Petrobras equity flows have also contributed to real strength. The company’s Q1 earnings scheduled for May and the operational update from new chairman Guilherme Mello at the April 17 AGM have reinforced foreign institutional interest in the stock as a global-majors-discount trade at higher Brent price levels.

The real-BRL strength provides a partial offset to imported inflation, but only partial. The food and energy pass-through is running faster than the FX cushion can absorb, which is why the Focus is showing the unusual combination of a stronger real and a higher IPCA trajectory.

The Copom April 28-29 Decision

The Copom enters the decision with three paths on the table. A 25 basis-point cut with hawkish guidance is the most-priced scenario and would deliver the signal that the BCB sees the oil-driven inflation pass-through as a supply shock rather than a regime shift. A hold would be the most hawkish credible outcome, saving the easing for May once the Iran war trajectory is clearer.

A 50 basis-point cut is now the least likely outcome despite being priced into short-end DI contracts as recently as three weeks ago. The Focus projection shift effectively removes that option from credible consideration without major counter-signaling from BCB Director Gabriel Galipolo or Finance Minister Dario Durigan.

As Rio Times Morning Call coverage of the March Copom decision documented, the BCB delivered a unanimous 25 basis-point cut while leaving forward guidance deliberately open and flagging the Middle East conflict as the key variable. That flag has now become a constraint.

The Fed Variable

The Brazilian rate path is also now bound by the US Fed trajectory under incoming chair Kevin Warsh, whose Senate confirmation hearing Tuesday articulated a conditional-independence doctrine that points toward slower US rate cuts than previously projected. A more hawkish Fed translates directly to less BCB easing room without re-opening EM currency pressure.

The May FOMC meeting will be the first post-transition decision. If Warsh is confirmed by May 15, his first action as chair would land within days of the Copom follow-up in late May. The compressed US-Brazil rate-decision calendar leaves the BCB navigating its own inflation pressure while absorbing Fed signals in real time.

As Rio Times global economy briefing noted, seven of 19 FOMC officials already see no US rate cuts at all in 2026 — a baseline that would tighten the BCB’s own easing space structurally rather than cyclically.

What to Watch

Three signals will define the next two weeks.

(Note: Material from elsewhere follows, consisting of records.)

LiH2AsO4 (C2/m) was studied in r²SCAN+D4, where its G-modulus equals 33 GPa and its E equals 87 GPa. ordered Mg₀.₇₅Zn₀.₂₅O (Pmma, orthorhombic) was studied in HSE06 hybrid DFT, where its computed smallest valence-to-conduction band separation at the same k-point equals 5.42 eV, its theoretical density equals 4.46 g/cm^3 and its energy above the convex hull of competing phases equals 31 meV per atom. Within r2SCAN meta-GGA, intermetallic Ti₂Ru₂Rh₂Ga₃ (I4/mmm, tetragonal) is found to have a bulk modulus B of 202 GPa. A H interstitial (Hᵢ) in Ba₃Sr₉Bi₄I₄Br₈ (P4/mmm, tetragonal) was studied in r²SCAN, against HSE06's band edges, where its donor level below the CBM equals 1.32 eV, its acceptor level position above Ev equals 0.26 eV, its deepest defect level measured from the nearest band edge equals 0.26 eV and its E_f(H_i⁺, EF = E_VBM) equals 1.30 eV. Within r²SCAN+rVV10, Cs3Li2Te2 (I4/mmm) is found to have a Wulff-averaged surface energy of 0.17 J/m², a fractional area of the dominant set of symmetry-equivalent faces on the Wulff polyhedron of 51 %, an equilibrium morphology flatness of 2.33, a Wulff shape elongation of 1, an equilibrium morphology sphericity of 0.82 and a formation energy of a 5 nm nanoparticle of -0.980 eV/atom. Within r2SCAN meta-GGA, Sc4AsS4 (I4/m) is found to have a bulk modulus B of 79 GPa. CsBaF3 (Pnma) was studied in r2SCAN meta-GGA, where its G-modulus equals 11 GPa and its E equals 31 GPa. In₄TiSe₂S₆ (R3m, rhombohedral) was studied in r²SCAN+rVV10, where its enthalpy of formation equals -0.9 eV/atom. Within r2SCAN meta-GGA, the (001) NbFe₁₀Co₁₆Ni₈Ga₁₃ surface (Pmm2, orthorhombic) (remark: on the NbNi4Ga3 side of (001), with the saddle 0.32 eV below the gas) is found to have a ΔE‡_diss from NH₃(g) (r²SCAN) of 0.00 eV. Within r2SCAN meta-GGA, intermetallic Sc₂ZrTaOs₄ (P4/mmm, tetragonal) is found to have a mean atomic volume of 17 Å^3/atom. Within HSE06 hybrid DFT, HfSi₅N₈ (C2/m, monoclinic) is found to have a computed smallest valence-to-conduction band separation at the same k-point of 3.68 eV, a computed band gap including spin-orbit coupling of 3.48 eV, a theoretical density of 4.61 g/cm^3 and an energy above the convex hull of competing phases of 63 meV per atom. Hf₉ZrInGa₃C₆Sb (P3m1, trigonal) was studied in PBEsol, for its lowest face, where its E_surf equals 0.39 J/m² and its Φ equals 4.52 eV. The (202̄1) surface of tungsten nitride (WN) (P6₃/mmc, hexagonal) was studied in r2SCAN meta-GGA, where its E_surf equals 1.5 J/m². Cu₂CdGeTe₂S₂ (C2, monoclinic) was studied in r²SCAN+rVV10, where its enthalpy of formation equals -0.3 eV/atom. Within r2SCAN meta-GGA, Ba₃Sc₂Cu₆Pb₂O₅ (Pmm2, orthorhombic) is found to have a net spin moment of 0.0 Bohr magnetons per atom. Within HSE06 hybrid DFT, Mg₄As₂O (R3̄, rhombohedral) is found to have a computed band gap of 1.4 eV. Mg2C3 (Pnnm) was studied in r2SCAN meta-GGA, where its net spin moment equals 0.0 Bohr magnetons per atom. BaMg₆Al₆Ti₂O₂₀ (R3̄, rhombohedral) was studied in r²SCANh, where its enthalpy of formation equals -3.2 eV/atom. Within HSE06 hybrid DFT, lithium copper phosphide (Li₂CuP) (F4̄3m, cubic) is found to have a net spin moment of 0.0 Bohr magnetons per atom. Within r2SCAN meta-GGA, intermetallic Ca₄Cu₃Ga (Amm2, orthorhombic) is found to have a G-modulus of 19 GPa and an E of 49 GPa. Na₈GdGa₅Ge₆O₂₄(BH₄)₂ (P4̄, tetragonal) was studied in PBE0, where its computed band gap equals 6.2 eV. potassium tin oxide (K₂Sn₂O₃) (Pmmn, orthorhombic) was studied in r²SCAN+rVV10, where its enthalpy of formation equals -1.6 eV/atom. Within band alignment in G0W0 (on r²SCAN's bands), the (010) surface of BN (Fmm2) is found to have an IP (G0W0, most stable surface) of 7.08 eV and an E_vac − E_CBM (G_0W_0) of 1.50 eV. In experiments on BN (cubic, F-43m), the electron affinity is -0.3 eV. The (011) surface of cesium silver chromium telluride (Cs₂AgCrTe₄) (Fddd, orthorhombic) was studied in r²SCAN+rVV10, where its E_surf equals 0.2 J/m².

Simulation summary

V2GaN [R-3m] by r²SCAN → λ at the reflectance dip 400 nm, R at the reflectance dip 45 %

Calculated properties

Q: What does HSE give for tetragonal cupric oxide in P4₂/mmc (+2.4% uniaxial strain along [001], other dimensions held)?
A: The DOS near E_F (about ±0.2 eV) is 0.386 states/eV per atom and the average v_F is 3.890 10⁵ m/s.

Task: estimate the LDA result for tetragonal gallium phosphide in I4/m (at 1 GPa).
Answer: DOS near E_F (about ±0.2 eV) 0.342 states/eV per atom

Task: estimate the LDA (VWN) result for tetragonal SrPdAuSi₂ in I4̄m2 (-1.2% uniaxial strain along [110]).
Answer: DOS near E_F (about ±0.2 eV) 0.458 states/eV per atom

Task: estimate the r²SCAN result for Mo3WN4 in P-6m2 (-1.6% uniaxial strain along [11-20]).
Answer: DOS near E_F (about ±0.2 eV) 0.493 states/eV per atom, energy relative to the unstrained structure 4.459 meV per atom and axial stress under uniaxial loading (tensile positive) -9.126 GPa

Task: estimate the r²SCAN result for L1₁-ordered PtCu (+1.5% biaxial strain in the (11-20) plane).
Answer: DOS near E_F (about ±0.2 eV) 0.399 states/eV per atom, average v_F 8.004 10⁵ m/s, energy relative to the unstrained structure 7.101 meV per atom and mean in-plane stress σ_∥ (positive = tensile) 5.419 GPa

Task: estimate the GGA-PBEsol result for hexagonal dinickel boride in P6₃/mmc (on the lattice of Pt2B).
Answer: DOS near E_F (about ±0.2 eV) 0.734 states/eV per atom

Task: estimate the GGA-PBEsol result for Ag2Cu2Sn in I4mm (remark: doubtful: it relaxed to a cell whose proportions differ from the given one's by over 8%).
Answer: DOS near E_F (about ±0.2 eV) 0.297 states/eV per atom, elastic constant C11 96.70 GPa, elastic constant C12 129.4 GPa, elastic constant C13 101.4 GPa, elastic constant C33 106.5 GPa and elastic constant C44 37.94 GPa

Q: What does r²SCAN give for L12-ordered Fe₃Pt (+3% biaxial strain in the (111) plane)?
A: The DOS near E_F (about ±0.2 eV) is 0.598 states/eV per atom, the average v_F is 3.910 10⁵ m/s, the DOS spin polarization near E_F is -62.94 %, the maximum spin magnetic moment on a single atom is 3.110 μ_B, the energy relative to the unstrained structure is -7.673 meV per atom and the mean in-plane stress σ_∥ (positive = tensile) is 1.536 GPa.
Experimentally, unstrained Fe3Pt (Pm-3m) has an ordered moment of 2.7 μB (for Fe).

Task: estimate the r²SCAN result for rhombohedral InAl₄N₂As₃ in R3m (on the lattice of InGa4N2As3).
Answer: DOS near E_F (about ±0.2 eV) 0.059 states/eV per atom

Task: estimate the LDA result for Au2InPdSb2 in R3m.
Answer: DOS near E_F (about ±0.2 eV) 0.488 states/eV per atom

Q: What does MS2 give for tetragonal CaZnSn in P4/nmm?
A: The DOS near E_F (about ±0.2 eV) is 0.204 states/eV per atom.

Q: What does rev-vdW-DF2 give for β-gold monoselenide in C2/m (+1.5% uniaxial strain along [001])?
A: The DOS near E_F (about ±0.2 eV) is 0.091 states/eV per atom.

Task: estimate the LDA result for rhombohedral Mg₂AsH in R3̄m.
Answer: DOS near E_F (about ±0.2 eV) 0.081 states/eV per atom

Task: estimate the TPSS result for trigonal ZrCr₂SiC₄ in P3m1 (remark: doubtful: the average over energy may be far from the value at the Fermi level itself, and can even change the other way).
Answer: DOS near E_F (about ±0.2 eV) 0.481 states/eV per atom

Task: estimate the GGA-PBEsol result for monoclinic Cs₂KCdF₆ in C2/m.
Answer: DOS near E_F (about ±0.2 eV) 0.923 states/eV per atom

Q: What does HSE give for cubic ordered Hf₀.₂₅Ti₀.₇₅N in Pm3̄m?
A: The DOS near E_F (about ±0.2 eV) is 0.301 states/eV per atom.

Q: What does r²SCAN give for tetragonal CoPt₂Sn in P4/mmm (remark: not the ground state)?
A: The DOS near E_F (about ±0.2 eV) is 0.395 states/eV per atom, the average v_F is 4.815 10⁵ m/s, the DOS spin polarization near E_F is -22.11 % and the maximum spin magnetic moment on a single atom is 1.932 μ_B.

Task: estimate the HSE result for trigonal Ti₆O in P3̄1m (-2% biaxial strain in the (11-20) plane).
Answer: DOS near E_F (about ±0.2 eV) 0.446 states/eV per atom, energy relative to the unstrained structure 11.40 meV per atom and mean in-plane stress σ_∥ (positive = tensile) -6.170 GPa

Q: What does rev-vdW-DF2 give for rhombohedral HfSn₂Se₆ in R3̄ (+3.6% uniaxial strain along [11-20])?
A: The DOS near E_F (about ±0.2 eV) is 0.331 states/eV per atom, the energy relative to the unstrained structure is 7.568 meV per atom and the axial stress under uniaxial loading (tensile positive) is 2.349 GPa.

Q: What does MS-B86bl give for tetragonal ScAuAg₂ in I4/mmm?
A: The DOS near E_F (about ±0.2 eV) is 0.355 states/eV per atom and the average v_F is 6.082 10⁵ m/s.

Task: estimate the HSE03 result for Rh4Ni in I4/m (at 2.5 GPa).
Answer: DOS near E_F (about ±0.2 eV) 1.096 states/eV per atom

Task: estimate the PBEsol+SOC result for tetragonal La₃ZnSn₂ in P4/mmm.
Answer: DOS near E_F (about ±0.2 eV) 0.948 states/eV per atom

Task: estimate the GGA-PBEsol result for hR24-tungsten triboride.
Answer: DOS near E_F (about ±0.2 eV) 0.101 states/eV per atom, Voigt–Reuss–Hill shear modulus 248.2 GPa, Young's modulus (Voigt–Reuss–Hill average) 583.9 GPa, elastic constant C11 652.8 GPa, elastic constant C12 108.7 GPa and elastic constant C13 179.1 GPa

Task: estimate the vdW-DF2 result for tetragonal SrLaSi₄ in I4̄m2.
Answer: DOS near E_F (about ±0.2 eV) 0.338 states/eV per atom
{"compound": "heazlewoodite (Ni3S2)", "method": "DFT (PBE)", "density of states within about 0.2 eV of the Fermi level [states/eV per atom]": 0.420}
{"compound": "ZnSn3O4", "space_group": "Pmm2, #25", "method": "HSE03", "calculated widest gap near the Fermi level [eV]": 0.929, "calculated gap between filled and empty levels [eV]": 0.929}
{"compound": "NbTiZrN3", "space_group": "I4mm, #107", "method": "DFT (PBEsol)", "density of states within about 0.4 eV of the Fermi level [states/eV per atom]": 0.409}
{"compound": "WC-type TaN", "system": "H_i[0] center, 36-atom cell", "method": "r2SCAN meta-GGA", "density of states within about 0.4 eV of the Fermi level [states/eV per atom]": 0.065}
{"compound": "B2 CoFe(110) surface", "space_group": "Pm-3m, #221", "system": "8.0 Å film", "method": "EAM (force field)", "surface energy [J/m2]": 1.75}
{"compound": "SnPb4S2Te3(11-20) surface", "space_group": "R-3m, #166", "system": "8.8 Å film", "method": "DFT (PBEsol)", "electron affinity [eV]": 3.78}
{"compound": "MgZnSe2", "space_group": "R3m", "system": "(11-20) surface, 6.1 Å film", "method": "RPBE", "ionization energy [eV]": 5.72}
{"compound": "WVS4", "space_group": "P-6m2", "system": "neutral S vacancy (next to 3 W), 24-atom cell", "method": "PBE+D3(BJ)", "density of states within about 0.4 eV of the Fermi level [states/eV per atom]": 0.341, "spin polarisation near the Fermi level [%]": -21.70, "net spin moment of the cell [μB]": 3.128, "largest spin moment on one atom [μB]": 0.725}
{"compound": "Al3Zr", "space_group": "C2/m, #12", "system": "W_Zr center, 1 in 8", "method": "LAK", "remark": "doubtful: it includes the strain energy of another functional's geometry", "substitution energy [eV]": 2.18}
{"compound": "NiSi", "system": "(001) thin film, about 11 Å thick", "method": "optB86b-vdW", "work function [eV]": 4.58}
{"compound": "ordered BaZr0.5Ti0.5O3", "space_group": "Cm, #8", "system": "V_O[0] center (next to 2 Zr), 30-atom cell", "method": "DFT (PBEsol)", "remark": "doubtful: the moment doesn't fit the electron count, so bands are partly filled on this k-mesh", "net spin moment of the cell [μB]": 1.383, "largest spin moment on one atom [μB]": 0.070}
{"compound": "Sc3In2N5", "space_group": "I4/mmm", "method": "DFT (PBEsol)", "elastic constant C33 [GPa]": 332.7, "elastic constant C44 [GPa]": 139.2, "Poisson's ratio (Hill average)": 0.232, "longitudinal speed of sound in a polycrystal [km/s]": 7.775, "transverse speed of sound in a polycrystal [km/s]": 4.594, "elastic Debye temperature [K]": 666.3}
{"compound": "Si3C2Ge", "space_group": "P21", "system": "Bi substituting for Ge, 1 in 4", "method": "r2SCAN+SOC", "density of states within about 0.4 eV of the Fermi level [states/eV per atom]": 0.122}
{"compound": "NbTa5N6", "space_group": "P-62m, #189", "system": "C_N center (next to 1 Nb and 4 Ta), 16.7% C", "method": "TPSS", "density of states within about 0.4 eV of the Fermi level [states/eV per atom]": 0.125}
{"compound": "arsenopyrite-type RuSbS(001) surface", "system": "8.6 Å film", "method": "DFT-LDA", "work function [eV]": 4.88}
{"compound": "Hg2AsI(11-20) surface", "space_group": "R3m, #160", "system": "4.4 Å film", "method": "DFT-LDA", "surface energy [J/m2]": 0.16}
{"compound": "ordered Si0.25Ge0.75O2", "space_group": "C2, #5", "method": "DFT (PBE)", "volume [Å³/atom]": 15.5}
{"compound": "AlPt2Mg(001) surface", "space_group": "P2_1, #4", "system": "10.0 Å film", "method": "r2SCAN meta-GGA", "remark": "doubtful", "density of states within about 0.2 eV of the Fermi level [states/eV per atom]": 0.384}
{"compound": "CdTe(110) surface", "system": "11.7 Å film", "method": "DFT (PBE)", "ionization energy [eV]": 5.28, "measured": "ionisation energy = 5.78 eV ((110) face, photothreshold)"}
{"compound": "Al2GaN3", "system": "(010) thin film, about 14 Å thick ({110} on the underlying cubic axes), with In for the outermost Al", "method": "DFT (PBEsol)", "electron affinity [eV]": 4.28}
{"compound": "ZnGeHf2O6", "space_group": "R3", "method": "DFT (PBEsol)", "density [g/cm³]": 8.156, "mean distance to the nearest neighbour [Å]": 2.056, "lattice constant a [Å]": 5.419, "mean distance from Hf to its 6 nearest neighbours [Å]": 2.081}
{"compound": "TiSi", "space_group": "Cmmm, #65", "system": "V_Ti[0] center, 32-atom cell", "method": "DFT (PBEsol)", "mean outward shift of the defect site's first shell of neighbours [Å]": -0.059, "largest shift of a host atom [Å]": 0.145}
{"compound": "SnTiS2Te2", "space_group": "P3m1, #156", "system": "V_S[0] center (next to 3 Ti), 24-atom cell, from the pure elements", "method": "PET-OMat-S (machine-learned potential)", "remark": "doubtful: it includes the strain energy of another functional's geometry", "formation energy [eV]": 2.74}
{"compound": "WTiSi4(110) surface", "space_group": "F222, #22", "system": "8.2 Å film", "method": "PW91", "density of states within about 0.2 eV of the Fermi level [states/eV per atom]": 0.523}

First-principles data

When C11b Cr2Al (space group I4/mmm) is calculated with optB86b-vdW, the density of states within about 0.2 eV of the Fermi energy is 0.865 states/eV per atom and the average band velocity magnitude at E_F is 2.701 10⁵ m/s.
When Zr₂Ru₃PtSi₃ (space group Amm2, orthorhombic) is calculated with MS-PBEl, the density of states within about 0.2 eV of the Fermi energy is 0.573 states/eV per atom.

- Na2CdSnS4 (C2), r2SCAN+rVV10 optimized structure: G0W0 and the Bethe-Salpeter equation, for the lowest exciton, which may be dark or indirect calculated optical bandgap 3.34 eV
- BiCdO2Cl (P2_1/m), r2SCAN+rVV10 optimized structure: G0W0 and the Bethe-Salpeter equation, for the lowest exciton, which may be dark or indirect calculated optical bandgap 4.29 eV
- Mn3Ta2O8 (I41/a), on the r2SCAN+U structure: r²SCAN+U with independent particles and HSE06's gap, where absorption reaches 1 per μm calculated optical bandgap 3.88 eV
- barium chromate(V) (Ba3Cr2O8) (R-3m), structure from r2SCAN with a Hubbard U correction: r²SCAN+U with independent particles and HSE06's gap, where absorption reaches 1 per μm calculated optical bandgap 2.32 eV
- ilmenite-type cobalt(II) titanate, structure from r2SCAN with a Hubbard U correction: r²SCAN+U with independent particles and G0W0's gap, where absorption reaches 1 per μm calculated optical bandgap 2.58 eV; vs measured: band gap = 2.36 eV (powder, UV-vis absorption)
- TlTaS3 (Pnma), geometry optimized with r2SCAN: G0W0 and the Wannier-Mott model, for the lowest exciton, which may be dark or indirect (remark: with the binding by the Wannier–Mott model) calculated optical bandgap 1.24 eV; vs measured: band gap = 0.78 eV (chain structure of edge-sharing double octahedra, powder, optical measurement)
- B1 silver(I) fluoride, single point on the HSE06 geometry: r²SCAN with independent particles and HSE06's gap, where absorption reaches 1 per μm (remark: by direct transitions alone, 1.60 eV above the indirect gap) calculated optical bandgap 3.09 eV; vs measured: band gap = 2.8 eV
- rock-salt BaSe (Fm-3m), on the r2SCAN+rVV10 structure: r²SCAN with spin-orbit coupling, by independent particles and with the shift to HSE06's gap, where absorption reaches 1 per μm (remark: by direct transitions alone, 0.21 eV above the indirect gap) calculated optical bandgap 2.88 eV; vs measured: band gap = 3.42 eV (NaCl structure, 2 K, indirect, X-Gamma)
- zinc arsenide (Zn3As2) (P4_2/nmc), geometry optimized with r2SCAN: G0W0 and the Wannier-Mott model, for the lowest exciton, which may be dark or indirect (remark: with the binding by the Wannier–Mott model) calculated optical bandgap 0.57 eV; vs measured: Zn3As2 (I41/acd): band gap = 1.0 eV
- sodium trititanate (Na2Ti3O7) (P2_1/m), geometry optimized with r2SCAN: r²SCAN with independent particles and HSE06's gap, where absorption reaches 1 per μm calculated optical bandgap 4.85 eV; vs measured: optical gap = 3.7 eV (pristine, undoped, UV-vis diffuse reflectance)
- BeAl2O4 (Pnma), on the r2SCAN structure: G0W0 and the Bethe-Salpeter equation, for the lowest exciton, which may be dark or indirect calculated optical bandgap 9.43 eV; vs measured: band gap = 9.0 eV (single crystal, 300 K, estimate from VUV reflection and luminescence excitation spectra)
- Pb2Nb2O3(SeO3)4 (C2/c), geometry optimized with r2SCAN: r²SCAN with independent particles and HSE06's gap, where absorption reaches 1 per μm calculated optical bandgap 3.90 eV; vs measured: Pb2Nb2O3(SeO3)4 (monoclinic): band gap = 3.15 eV
- T′-Nd2CuO4 (I4/mmm), on the r2SCAN+U structure: r²SCAN+U with independent particles and HSE06's gap, where absorption reaches 1 per μm (remark: by direct transitions alone, 0.88 eV above the indirect gap; 4f levels left out) calculated optical bandgap 3.21 eV
- KEuPSe4 (P2_1/m), r2SCAN+rVV10 optimized structure: r²SCAN+rVV10 with independent particles and HSE06's gap, where absorption reaches 1 per μm calculated optical bandgap 1.62 eV; vs measured: optical gap = 1.88 eV (at an unstated temperature)
- Cs2AgF4 (Cmce), geometry optimized with r2SCAN: r²SCAN with independent particles and HSE06's gap, where absorption reaches 1 per μm (remark: by direct transitions alone, 0.46 eV above the indirect gap) calculated optical bandgap 2.88 eV; vs measured: Cs2AgF4 (phase not stated): optical gap = 2.2 eV (optical absorption)
- RbTbSe2 (R-3m), on the r2SCAN+rVV10 structure: r²SCAN+rVV10 with independent particles and HSE06's gap, where absorption reaches 1 per μm (remark: by direct transitions alone, 0.81 eV above the indirect gap; 4f levels left out) calculated optical bandgap 3.50 eV
- lorandite (TlAsS2), r2SCAN+rVV10 optimized structure: G0W0 and the Wannier-Mott model, for the lowest exciton, which may be dark or indirect (remark: estimated for the indirect exciton, with the direct one at 2.49 eV, and with the binding by the Wannier–Mott model) calculated optical bandgap 2.31 eV; vs measured: band gap = 1.8 eV (lorandite)
- zinc-blende ZnS (F-43m), on the r2SCAN structure: r²SCAN with independent particles and HSE06's gap, where absorption reaches 1 per μm calculated optical bandgap 3.40 eV; vs measured: band gap = 3.6 eV (sphalerite)
- Pb5S2I6 (C2/m), r2SCAN+rVV10 optimized structure: r²SCAN+rVV10 with independent particles and HSE06's gap, where absorption reaches 1 per μm calculated optical bandgap 2.83 eV; vs measured: optical gap = 2.0 eV (single crystal, 298 K, approximate value, reflectance)
- Ag2PdO2 (Immm), on the r2SCAN structure: G0W0 and the Wannier-Mott model, for the lowest exciton, which may be dark or indirect (remark: estimated for the indirect exciton, with the direct one at 1.61 eV, and with the binding by the Wannier–Mott model) calculated optical bandgap 0.81 eV
- zinc-blende gallium phosphide (F-43m), geometry optimized with r2SCAN: r²SCAN with independent particles and HSE06's gap, where absorption reaches 1 per μm (remark: by direct transitions alone, 0.58 eV above the indirect gap) calculated optical bandgap 2.84 eV; vs measured: band gap = 2.26 eV (300 K)
- KSb (P2_1/c), r2SCAN+rVV10 optimized structure: G0W0 and the Wannier-Mott model, for the lowest exciton, which may be dark or indirect (remark: with the binding by the Wannier–Mott model) calculated optical bandgap 1.46 eV; vs measured: band gap = 0.9 eV
- marcasite-type ruthenium diarsenide, geometry optimized with r2SCAN: r²SCAN with independent particles and HSE06's gap, where absorption reaches 1 per μm (remark: by direct transitions alone, 0.61 eV above the indirect gap) calculated optical bandgap 1.56 eV; vs measured: band gap = 0.8 eV (powder, 300 K, optical reflectance)
- wurtzite gallium nitride (P6_3mc), geometry optimized with r2SCAN: r²SCAN with independent particles and HSE06's gap, where absorption reaches 1 per μm calculated optical bandgap 3.22 eV; vs measured: band gap = 3.4 eV (wurtzite, at Γ)
- K2CuNbS4 (Fddd), on the r2SCAN+rVV10 structure: r²SCAN+rVV10 with independent particles and HSE06's gap, where absorption reaches 1 per μm (remark: by direct transitions alone, 0.27 eV above the indirect gap) calculated optical bandgap 3.26 eV
- γ-tin nitride, geometry optimized with r2SCAN: G0W0 and the Wannier-Mott model, for the lowest exciton, which may be dark or indirect (remark: with the binding by the Wannier–Mott model) calculated optical bandgap 1.55 eV; vs measured: band gap = 1.55 eV (γ, spinel)
- ScSI (Pmmn), on the r2SCAN+rVV10 structure: r²SCAN+rVV10 with independent particles and HSE06's gap, where absorption reaches 1 per μm (remark: by direct transitions alone, 0.22 eV above the indirect gap) calculated optical bandgap 2.85 eV
- InSb2S4Cl (C2/m), on the r2SCAN+rVV10 structure: G0W0 and the Wannier-Mott model, for the lowest exciton, which may be dark or indirect (remark: with the binding by the Wannier–Mott model) calculated optical bandgap 2.30 eV; vs measured: band gap = 1.8 eV (UV-vis diffuse reflectance)
- orthorhombic cesium lead bromide, r2SCAN+rVV10 optimized structure: r²SCAN+rVV10 with independent particles and HSE06's gap, where absorption reaches 1 per μm calculated optical bandgap 2.73 eV
- chalcopyrite silver indium telluride, r2SCAN+rVV10 optimized structure: r²SCAN+rVV10 with independent particles and HSE06's gap, where absorption reaches 1 per μm calculated optical bandgap 1.09 eV; vs measured: band gap = 1.0 eV (approximate)
- chalcopyrite cadmium silicon arsenide, geometry optimized with r2SCAN: r²SCAN with spin-orbit coupling, by independent particles and with the shift to HSE06's gap, where absorption reaches 1 per μm calculated optical bandgap 1.57 eV; vs measured: band gap = 1.6 eV
- perovskite samarium scandate, geometry optimized with r2SCAN: G0W0 and the Bethe-Salpeter equation, for the lowest exciton, which may be dark or indirect (remark: 4f levels left out) calculated optical bandgap 6.33 eV; vs measured: SmScO3 (Pnma): band gap = 5.55 eV (film, ellipsometry)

First, Tuesday’s IPCA-15 release covering mid-April. A print above 0.45% month-over-month would reinforce the Focus trajectory; a softer number would partially reopen the 50 basis-point Copom option.

Second, oil prices through the April 21 Iran war ceasefire deadline. A Brent crash below $85 would dramatically improve the inflation outlook and could flip the next Focus report back toward dovish revisions for the first time in seven weeks.

Third, the Copom decision itself. A 25 basis-point cut with a hawkish statement flagging the IPCA-above-ceiling projection would be the continuity scenario. A hold would signal the BCB views the oil-inflation pass-through as demanding a policy pause — a communication that would likely push the real stronger and the yield curve higher in immediate reaction.